Creating a reference to a tensor for gradient backprop without holding onto its data

leowalkling · October 22, 2018, 4:00pm

Hi,

for a custom Function implementing the straight-through estimator, I am using something like this:

def f1(x, vectors):
  ...

class _Straight_Through_Index(Function):
  @staticmethod
  def forward(ctx, x, vectors):
    vec_inds = f1(x, vectors)
    result = vectors[vec_inds]
    ctx.save_for_backward(result, vectors)
    return result

  @staticmethod
  def backward(ctx, grad_out):
    result, vectors = ctx.saved_tensors
    return grad_out, grad([result], [vectors], grad_out)[0]
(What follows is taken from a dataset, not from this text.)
0.5, 0.1065], ["Si", 0.8333, 0.8333, 0.1065], ["Si", 0.6667, 1.0, 0.1065], ["Si", 0.8333, 0.3333, 0.1065], ["Si", 0.0, 0.6667, 0.1065], ["Si", 0.0, 0.1667, 0.1065], ["C", 0.1667, 0.6667, 0.1199], ["C", 0.3333, 0.0, 0.1199], ["C", 0.1667, 0.1667, 0.1199], ["C", 0.3333, 0.5, 0.1199], ["C", 0.5, 0.8333, 0.1199], ["C", 0.5, 0.3333, 0.1199], ["C", 0.6667, 0.6667, 0.1199], ["C", 0.8333, 0.0, 0.1199], ["C", 0.6667, 0.1667, 0.1199], ["C", 0.8333, 0.5, 0.1199], ["C", 0.0, 0.8333, 0.1199], ["C", 0.0, 0.3333, 0.1199], ["Si", 0.1667, 0.6667, 0.1598], ["Si", 0.3333, 0.0, 0.1598], ["Si", 0.1667, 0.1667, 0.1598], ["Si", 0.3333, 0.5, 0.1598], ["Si", 0.5, 0.8333, 0.1598], ["Si", 0.5, 0.3333, 0.1598], ["Si", 0.6667, 0.6667, 0.1598], ["Si", 0.8333, 0.0, 0.1598], ["Si", 0.6667, 0.1667, 0.1598], ["Si", 0.8333, 0.5, 0.1598], ["Si", 0.0, 0.8333, 0.1598], ["Si", 0.0, 0.3333, 0.1598], ["C", 1.0, 0.5, 0.173], ["C", 0.1667, 0.8333, 0.173], ["C", 0.0, 0.0, 0.173], ["C", 0.1667, 0.3333, 0.173], ["C", 0.3333, 0.6667, 0.173], ["C", 0.3333, 0.1667, 0.173], ["C", 0.5, 0.5, 0.173], ["C", 0.6667, 0.8333, 0.173], ["C", 0.5, 1.0, 0.173], ["C", 0.6667, 0.3333, 0.173], ["C", 0.8333, 0.6667, 0.173], ["C", 0.8333, 0.1667, 0.173], ["Si", 1.0, 0.5, 0.213], ["Si", 0.1667, 0.8333, 0.213], ["Si", 0.0, 0.0, 0.213], ["Si", 0.1667, 0.3333, 0.213], ["Si", 0.3333, 0.6667, 0.213], ["Si", 0.3333, 0.1667, 0.213], ["Si", 0.5, 0.5, 0.213], ["Si", 0.6667, 0.8333, 0.213], ["Si", 0.5, 1.0, 0.213], ["Si", 0.6667, 0.3333, 0.213], ["Si", 0.8333, 0.6667, 0.213], ["Si", 0.8333, 0.1667, 0.213], ["C", 0.1667, 0.6667, 0.2264], ["C", 0.3333, 0.0, 0.2264], ["C", 0.1667, 0.1667, 0.2264], ["C", 0.3333, 0.5, 0.2264], ["C", 0.5, 0.8333, 0.2264], ["C", 0.5, 0.3333, 0.2264], ["C", 0.6667, 0.6667, 0.2264], ["C", 0.8333, 0.0, 0.2264], ["C", 0.6667, 0.1667, 0.2264], ["C", 0.8333, 0.5, 0.2264], ["C", 0.0, 0.8333, 0.2264], ["C", 0.0, 0.3333, 0.2264], ["H", 0.1667, 0.6667, 0.249], ["H", 0.3333, 0.0, 0.249], ["H", 0.1667, 0.1667, 0.249], ["H", 0.3333, 0.5, 0.249], ["H", 0.5, 0.8333, 0.249], ["H", 0.5, 0.3333, 0.249], ["H", 0.6667, 0.6667, 0.249], ["H", 0.8333, 0.0, 0.249], ["H", 0.6667, 0.1667, 0.249], ["H", 0.8333, 0.5, 0.249], ["H", 0.0, 0.8333, 0.249], ["H", 0.0, 0.3333, 0.249], ["La", 0.0348, 0.9553, 0.9536], ["La", 0.2333, 0.2099, 0.8337], ["O", 0.6566, 0.3114, 0.6156], ["O", 0.8244, 0.4821, 0.6703], ["La", 0.3138, 0.3751, 0.9275], ["O", 0.4834, 0.5099, 0.615], ["O", 0.8223, 0.0796, 0.6816], ["O", 0.0772, 0.4203, 0.6712], ["Al", 0.5029, 0.1625, 0.9513], ["La", 0.0415, 0.6745, 0.65], ["La", 0.9119, 0.7686, 0.8634], ["O", 0.7515, 0.7916, 0.8312], ["La", 0.5435, 0.6433, 0.8633], ["Al", 0.2735, 0.4467, 0.7484], ["Al", 0.5844, 0.7178, 0.7209], ["N", 0.0945, 0.7402, 0.8426], ["N", 0.6613, 0.6936, 0.7548], ["O", 0.0148, 0.0576, 0.8595], ["La", 0.3078, 0.537, 0.6539], ["O", 0.2583, 0.8171, 0.7638], ["O", 0.7232, 0.7376, 0.6947], ["O", 0.6777, 0.8407, 0.9634], ["N", 0.0804, 0.4108, 0.7495], ["O", 0.121, 0.1227, 0.9186], ["Al", 0.5445, 0.1129, 0.8275], ["O", 0.6951, 0.8639, 0.8991], ["N", 0.5689, 0.3641, 0.6999], ["N", 0.3805, 0.7339, 0.8293], ["La", 0.6878, 0.6538, 0.9325], ["N", 0.1769, 0.857, 0.9628], ["La", 0.9103, 0.0974, 0.8999], ["O", 0.5516, 0.3554, 0.7687], ["Al", 0.762, 0.7669, 0.7919], ["La", 0.834, 0.8908, 0.6518], ["O", 0.5727, 0.0949, 0.6729], ["N", 0.7613, 0.2773, 0.7202], ["N", 0.1967, 0.8542, 0.6182], ["N", 0.4949, 0.4934, 0.9606], ["N", 0.0233, 0.3555, 0.9116], ["Al", 0.9073, 0.416, 0.7449], ["O", 0.5812, 0.2946, 0.8246], ["La", 0.3823, 0.1091, 0.7639], ["Al", 0.2928, 0.8236, 0.849], ["Al", 0.2944, 0.5424, 0.8153], ["N", 0.394, 0.5629, 0.716], ["N", 0.9686, 0.0444, 0.7393], ["O", 0.5917, 0.8525, 0.6555], ["La", 0.2837, 0.7594, 0.7165], ["O", 0.2884, 0.8029, 0.8888], ["O", 0.3489, 0.6813, 0.6126], ["La", 0.0671, 0.2275, 0.7023], ["La", 0.8098, 0.0393, 0.83], ["N", 0.3827, 0.5941, 0.9017], ["O", 0.9507, 0.8551, 0.7834], ["Al", 0.4185, 0.3997, 0.7064], ["O", 0.3127, 0.1701, 0.616], ["O", 0.104, 0.8298, 0.6945], ["O", 0.4924, 0.1364, 0.9152], ["Al", 0.01, 0.3533, 0.7883], ["La", 0.9103, 0.8017, 0.7286], ["Al", 0.9967, 0.3303, 0.9497], ["La", 0.4693, 0.8047, 0.7814], ["O", 0.9999, 0.0207, 0.6117], ["N", 0.5653, 0.8869, 0.721], ["O", 0.3741, 0.2576, 0.8773], ["N", 0.9906, 0.1778, 0.7978], ["O", 0.5418, 0.0527, 0.7927], ["N", 0.0848, 0.0808, 0.6646], ["La", 0.4755, 0.822, 0.9264], ["La", 0.0537, 0.6803, 0.796], ["O", 0.0112, 0.8306, 0.9106], ["O", 0.2865, 0.2924, 0.7328], ["N", 0.8218, 0.6773, 0.6211], ["N", 0.854, 0.392, 0.7831], ["O", 0.6547, 0.3151, 0.965], ["La", 0.6124, 0.4572, 0.6476], ["La", 0.2671, 0.0427, 0.675], ["O", 0.9911, 0.4738, 0.9672], ["O", 0.9957, 0.4881, 0.6156], ["O", 0.3449, 0.3539, 0.6713], ["O", 0.6821, 0.1374, 0.8516], ["Al", 0.15, 0.1632, 0.6301], ["N", 0.8699, 0.6846, 0.9628], ["La", 0.173, 0.5311, 0.8763], ["O", 0.1126, 0.4919, 0.8126], ["Al", 0.6899, 0.3953, 0.7948], ["O", 0.3998, 0.0535, 0.7171], ["O", 0.206, 0.1016, 0.7897], ["O", 0.7925, 0.121, 0.6134], ["Al", 0.7653, 0.4472, 0.7059], ["O", 0.1627, 0.3229, 0.615], ["Al", 0.5741, 0.1905, 0.7051], ["La", 0.06, 0.6633, 0.9351], ["O", 0.2995, 0.4453, 0.8451], ["O", 0.5052, 0.0099, 0.9655], ["Al", 0.5516, 0.5212, 0.7734], ["O", 0.7162, 0.9146, 0.7883], ["N", 0.3749, 0.5124, 0.7831], ["O", 0.1463, 0.324, 0.9662], ["O", 0.7088, 0.5734, 0.7993], ["Al", 0.0321, 0.055, 0.7764], ["La", 0.6177, 0.3182, 0.8771], ["La", 0.848, 0.2834, 0.6514], ["O", 0.2978, 0.767, 0.667], ["Al", 0.6323, 0.9679, 0.6859], ["O", 0.855, 0.1693, 0.9647], ["La", 0.7752, 0.0805, 0.7496], ["La", 0.4424, 0.9163, 0.6323], ["N", 0.7007, 0.5612, 0.8841], ["La", 0.2632, 0.0227, 0.8942], ["O", 0.3443, 0.165, 0.965], ["O", 0.3219, 0.6725, 0.9631], ["O", 0.9031, 0.5676, 0.7295], ["O", 0.375, 0.0172, 0.8455]]}, "definitions": "The barrier for holes is the channel's valence edge less the insulator's, and that for electrons is the insulator's conduction edge less the channel's. By our own rule, the glass's valence edge passes over one filled level for every 20 anions, which in oxides usually puts it 0.2 to 0.7 eV under the highest, and with nitrogen can put it further. Its conduction edge passes over up to as many empty levels that are spread over fewer than ten atoms.", "run_times": ["r²SCAN and HSE06 on the channel's crystal (8 atoms): 8 s on 16 vCPUs (Intel Xeon).", "melt, quench and vibrations of the glass with PET-MAD, 6 runs (104 atoms): 1,958 to 2,063 s each on 4 vCPUs (AMD EPYC).", "r²SCAN relaxation of the glass in the DFT code, 6 runs (104 atoms): 198 to 858 s each on 16 vCPUs (AMD EPYC, Intel Xeon).", "levels of the glass in the DFT code, once with HSE06 and twice with dielectric-dependent PBE0, 6 runs (104 atoms): 335 to 653 s each on 16 vCPUs (AMD EPYC, Intel Xeon).", "melt and quench of the insulator on the channel with PET-MAD, 10 runs (282 atoms): 725 to 1,823 s each on 16 vCPUs (AMD EPYC, Intel Xeon).", "r²SCAN relaxation of the stack in the DFT code, 10 runs (378 atoms): 339 to 571 s each on 16 vCPUs (AMD EPYC, Intel Xeon)."]}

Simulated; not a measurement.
{"series": "Bi clusters on Si(111), with one H on each top Si atom", "what_changes": "the number of atoms", "about": "These values are gathered from the members' own records, and the series may have further members that aren't given here. A pair of members is compared in the methods that have both. The methods disagree on it if two put it in opposite orders, each by more than any stated margin, and it's otherwise too close to tell if one is within that margin. Signs are counted likewise. A percentage is null where the mean size is within the margin. Agreement between methods doesn't show that they're right.", "quantities": [{"quantity": "heaped less flat, for the whole cluster (positive if flat is lower), in eV", "methods_and_checks": ["Slab DFT in our DFT code, on the lowest flat and heaped clusters that a search with learned potentials and DFT found. Each semilocal method relaxed those, and any hybrid's or VASP's values are single points. A positive binding is a gain. A cluster is heaped if an atom sits on top of others, or stands over 1.2 Å above one and clearly further from the slab, so an upright one counts. Any other is called flat, and can be tilted, puckered or even three-dimensional. Either may be a saddle. This method missed our own marks against measurements. In r²SCAN+rVV10, dimers' binding on metals had a median error of 47% (0.09 eV; always guessing the measured median gives 34%), too strong in 6 of 14, with the right sign in 10 of 11 changes over 0.1 eV. Lone atoms' binding, nearly all on metals, had a median error of 26% (0.53 eV; always guessing the measured median gives 15%), too strong in 21 of 26, with the right sign in 48 of 62 changes over 0.1 eV. Whether the flat cluster of six is the lower gave the observed wetting in 50 of 59 pairs, and wrongly said 'wets' in 9 and 'does not wet' in 0, while guessing that metals alone are wetted gets 50. No nitride, silica or passivated face was among these."], "members": [{"member": "2 atoms", "note": "Its own record lists doubts.", "r²SCAN+rVV10": 0.05, "PBEsol": 0.03, "rev-vdW-DF2": 0.05, "HSE06+D3(BJ)": 0.1}, {"member": "3 atoms", "note": "Its own record lists doubts.", "r²SCAN+rVV10": 0.03, "PBEsol": 0.04, "rev-vdW-DF2": 0.04}, {"member": "4 atoms", "note": "Its flat form's atoms differ in height by 0.9 Å, so that form isn't a level layer. Its own record lists doubts.", "r²SCAN+rVV10": -1.48, "PBEsol": -1.8, "rev-vdW-DF2": -1.62, "HSE06+D3(BJ)": -1.5}, {"member": "5 atoms", "note": "Its own record lists doubts.", "r²SCAN+rVV10": -1.06, "PBEsol": -1.14, "rev-vdW-DF2": -0.94}], "agreement": {"margin": 0.05, "all methods": {"on_each_member's_sign": {"agree": 2, "disagree": 0, "too_close_to_tell": 2}, "on_each_pair's_order": {"agree": 5, "disagree": 0, "too_close_to_tell": 1}}, "PBEsol against r²SCAN+rVV10": {"on_each_member's_sign": {"agree": 2, "disagree": 0, "too_close_to_tell": 2}, "on_each_pair's_order": {"agree": 5, "disagree": 0, "too_close_to_tell": 1}, "mean_difference": -0.102, "mean_absolute_difference_as_percent_of_the_mean_size": 16.4, "mean_absolute_difference_in_changes_between_members_as_percent_of_their_mean_size": 18.5}, "rev-vdW-DF2 against r²SCAN+rVV10": {"on_each_member's_sign": {"agree": 2, "disagree": 0, "too_close_to_tell": 2}, "on_each_pair's_order": {"agree": 5, "disagree": 0, "too_close_to_tell": 1}, "mean_difference": -0.0025, "mean_absolute_difference_as_percent_of_the_mean_size": 10.3, "mean_absolute_difference_in_changes_between_members_as_percent_of_their_mean_size": 13.9}, "HSE06+D3(BJ) against r²SCAN+rVV10": {"on_each_member's_sign": {"agree": 1, "disagree": 0, "too_close_to_tell": 1}, "on_each_pair's_order": {"agree": 1, "disagree": 0}, "mean_difference": 0.015, "mean_absolute_difference_as_percent_of_the_mean_size": 4.6, "mean_absolute_difference_in_changes_between_members_as_percent_of_their_mean_size": 4.6}}}, {"quantity": "binding of the last atom, against a lone adatom, in eV", "methods_and_checks": ["Slab DFT in our DFT code, on the lowest flat and heaped clusters that a search with learned potentials and DFT found. Each semilocal method relaxed those, and any hybrid's or VASP's values are single points. A positive binding is a gain. A cluster is heaped if an atom sits on top of others, or stands over 1.2 Å above one and clearly further from the slab, so an upright one counts. Any other is called flat, and can be tilted, puckered or even three-dimensional. Either may be a saddle. This method missed our own marks against measurements. In r²SCAN+rVV10, dimers' binding on metals had a median error of 47% (0.09 eV; always guessing the measured median gives 34%), too strong in 6 of 14, with the right sign in 10 of 11 changes over 0.1 eV. Lone atoms' binding, nearly all on metals, had a median error of 26% (0.53 eV; always guessing the measured median gives 15%), too strong in 21 of 26, with the right sign in 48 of 62 changes over 0.1 eV. Whether the flat cluster of six is the lower gave the observed wetting in 50 of 59 pairs, and wrongly said 'wets' in 9 and 'does not wet' in 0, while guessing that metals alone are wetted gets 50. No nitride, silica or passivated face was among these."], "members": [{"member": "2 atoms", "note": "Its own record lists doubts.", "r²SCAN+rVV10": 2.13, "PBEsol": 2.91, "rev-vdW-DF2": 2.8, "HSE06+D3(BJ)": 2.17}, {"member": "3 atoms", "note": "Its own record lists doubts.", "r²SCAN+rVV10": 2.15, "PBEsol": 2.45, "rev-vdW-DF2": 2.23}, {"member": "4 atoms", "note": "Its flat form's atoms differ in height by 0.9 Å, so that form isn't a level layer. Its own record lists doubts.", "r²SCAN+rVV10": 3.27, "PBEsol": 3.83, "rev-vdW-DF2": 3.54}, {"member": "5 atoms", "note": "Its own record lists doubts.", "r²SCAN+rVV10": 1.32, "PBEsol": 1.63, "rev-vdW-DF2": 1.51}, {"member": "6 atoms", "note": "Its own record lists doubts.", "r²SCAN+rVV10": 2.31, "PBEsol": 2.94, "rev-vdW-DF2": 2.6}], "agreement": {"margin": 0.05, "all methods": {"on_each_member's_sign": {"agree": 5, "disagree": 0}, "on_each_pair's_order": {"agree": 8, "disagree": 1, "too_close_to_tell": 1}}, "PBEsol against r²SCAN+rVV10": {"on_each_member's_sign": {"agree": 5, "disagree": 0}, "on_each_pair's_order": {"agree": 8, "disagree": 0, "too_close_to_tell": 2}, "mean_difference": 0.516, "mean_absolute_difference_as_percent_of_the_mean_size": 23.1, "mean_absolute_difference_in_changes_between_members_as_percent_of_their_mean_size": 31.4}, "rev-vdW-DF2 against r²SCAN+rVV10": {"on_each_member's_sign": {"agree": 5, "disagree": 0}, "on_each_pair's_order": {"agree": 8, "disagree": 1, "too_close_to_tell": 1}, "mean_difference": 0.3, "mean_absolute_difference_as_percent_of_the_mean_size": 13.4, "mean_absolute_difference_in_changes_between_members_as_percent_of_their_mean_size": 31.4}}}]}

Now I would like to avoid holding onto the data of result and vectors by save_for_backward, since I only need the reference for calling torch.autograd.grad.
I believe it would be possible (but hacky) to do

partial_ref_to_vectors = vectors.clone()
partial_ref_to_vectors.data.set_()
...
grad([result], [partial_ref_to_vectors], grad_out)

and the same could be done for result.

The need for this becomes larger if multiple operations like these are used subsequently.

Does anyone have advice on whether there is a more straightforward or safer way to implement this and whether the hack below should be avoided?

Best regards